Incoming Treasury Secretary Timothy Geithner stated strongly that he believes a strong dollar is in the U.S.’s best interest — the mantra of former Treasury Secretary Robert Rubin from the Clinton Administration. During the first 100 days of the Obama Administration, we have no reason to believe the U.S. will abandon the strong dollar “policy.” But later it may have no choice. And how far away is “later”? It’s probably not beyond the current calendar year.

Competitive devaluation is an economic strategy that has been around for centuries. If your trade deficit is getting so big that foreign banks will no longer issue letters of credit to your importers, devalue. A cheaper currency immediately reduces imports and promotes exports. Inflation too high? Devalue. Foreign buyers of your debt immediately get a better real (after-inflation) rate of return. Competitive devaluations are also called “beggar-thy-neighbor” policies because they give an instant lift to an economy and suction capital and trade out of other countries.

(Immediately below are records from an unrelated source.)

Relaxed structures: TaWSe4

Sheets with different numbers of (100) layers were taken from layered TaWSe4, stacked as in the bulk. Indices refer to the conventional cell of the ordered crystal (C2/m). On the hexagonal axes of the simpler crystal in which Ta and W aren't told apart, (100) is of the type {0001}. Each sheet stands free in vacuum, and its atoms and in-plane lattice relaxed.

A sheet of TaWSe4 (C2/m), 3 layers, relaxed in PBE+D3(BJ) (VASP):
18
Lattice="5.818 0 0 0 3.3538 0 0 0 29.0519" pbc="T T F"
Se 1.912 0 6.543
Se 4.858 1.677 6.477
Ta 3.918 0 8.199
W 0.917 1.677 8.204
Se 1.916 0 9.85
Se 4.853 1.677 9.908
Se 3.846 0 12.817
Se 0.973 1.677 12.863
W 1.954 0 14.52
Ta 4.798 1.677 14.521
Se 3.846 0 16.228
Se 0.972 1.677 16.176
Se 1.928 0 19.146
Se 4.812 1.677 19.205
W 3.814 0 20.85
Ta 0.993 1.677 20.857
Se 4.806 1.677 22.512
Se 1.935 0 22.577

A series of competitive devaluations slashes trust in governments. The “need” for devaluation is almost always a rise in domestic inflation, for which the correct remedy is tighter money. Devaluations are inflationary because the price of imported goods, including intermediate goods used in domestic production, are now higher. Governments know both of these things; if they deliberately engage in competitive devaluation anyway, market players see governments as not acting in the best interests of the public and the economy.

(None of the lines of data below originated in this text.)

Relaxed structures: Fm-3m VH2(111) on P6/mmm TiB2(0001)

1 cell of VH2(111) on 1 of TiB2(0001), with [1-10] along [11-20]; the film is strained by +2.4% and +2.4% in the plane and −1.3% along its normal. The learned potential PET-MAD placed the film on the substrate, for up to three pairs of terminations. DFT then relaxed up to 6 Å on each side of the interface, with the rest of the substrate held and the rest of the film rigid, and the same atoms of each slab alone.

The interface (8 B, 8 H, 4 Ti and 4 V atoms), relaxed in r2SCAN+rVV10:
24
Lattice="3.0264 0 0 -1.5132 2.621 0 0 0 34.56" pbc="T T F"
B 1.51 0.871 6.729
B -0.001 1.745 6.729
Ti 1.512 2.619 8.225
B 1.513 0.873 9.863
B 0 1.746 9.863
Ti 0 0 11.464
B 1.513 0.874 13.073
B 0 1.747 13.073
Ti 0 0 14.678
B 1.512 0.875 16.291
B 0 1.748 16.31
Ti 0 0.002 17.849
H -0.008 1.74 19.224
V 1.505 0.862 20.232
H 1.507 2.609 20.782
H 1.5 0.866 22.034
V 1.5 2.614 22.595
H -0.013 1.741 23.145
H 1.496 2.616 24.392
V -0.017 1.744 24.949
H 1.497 0.869 25.521
H -0.014 1.734 26.78
V 1.502 0.859 27.261
H 1.5 2.605 27.995

The slab of P6/mmm TiB2(0001) alone (8 B and 4 Ti atoms), relaxed in r2SCAN+rVV10:
12
Lattice="3.0264 0 0 -1.5132 2.621 0 0 0 25.6" pbc="T T F"
B 1.51 0.871 7.244
B -0.001 1.745 7.244
Ti 1.512 2.619 8.74
B 1.513 0.873 10.377
B 0 1.746 10.377
Ti 0 0 11.978
B 1.513 0.874 13.588
B 0 1.747 13.588
Ti 0 0 15.196
B 1.512 0.874 16.817
B 0.001 1.747 16.817
Ti 0 0 18.344

The strained slab of Fm-3m VH2(111) alone (8 H and 4 V atoms), relaxed in r2SCAN+rVV10:
12
Lattice="3.0264 0 0 -1.5132 2.621 0 0 0 21.6" pbc="T T F"
H 0 1.74 6.55
V 1.515 0.865 7.33
H 1.514 2.613 7.795
H 1.51 0.869 9.065
V 1.508 2.617 9.61
H -0.004 1.743 10.172
H 1.512 2.615 11.423
V -0.001 1.743 11.98
H 1.513 0.868 12.552
H 0.002 1.733 13.81
V 1.518 0.858 14.292
H 1.516 2.604 15.026

The interface (8 B, 8 H, 4 Ti and 4 V atoms), relaxed in r2SCAN+rVV10:
24
Lattice="3.0264 0 0 -1.5132 2.621 0 0 0 34.56" pbc="T T F"
Ti 3.024 0 6.757
B 1.511 0.873 8.329
B -0.002 1.746 8.329
Ti 3.026 0 9.957
B 1.513 0.874 11.551
B 0 1.747 11.551
Ti 0 0 13.16
B 1.513 0.874 14.767
B 0.001 1.747 14.753
Ti 0.001 0 16.346
B 0 1.748 17.903
B 1.512 0.875 18.094
H 0.001 0 19.716
V 0.001 1.748 20.015
H 1.514 0.874 20.683
H 0.002 1.749 21.909
V 1.515 0.875 22.473
H 0.001 0.002 23.019
H 1.508 0.879 24.266
V 3.021 0.006 24.823
H -0.005 1.753 25.395
H 1.511 2.618 26.654
V 0 1.743 27.135
H 1.512 0.868 27.869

The beneficiary is always gold. As Hoover told Roosevelt, “We have gold because we cannot trust governments.” We can link the recent large leap in gold from $681 in October to nearly $1,000 in late January directly to a statement from a Swiss National Bank official who said (in late January) the bank was considering an intervention in the Swiss franc/Euro exchange rate to drive the Swiss franc down.

Former U.S. Federal Reserve chairman Paul Volcker, now an economic advisor to President Obama, says no country ever devalued its way to prosperity. Devaluation is a finger in the dike. It may temporarily halt import money outflow and the outflow of capital seeking a better real return, but it worsens already-high inflation with additional inflation in a vicious cycle.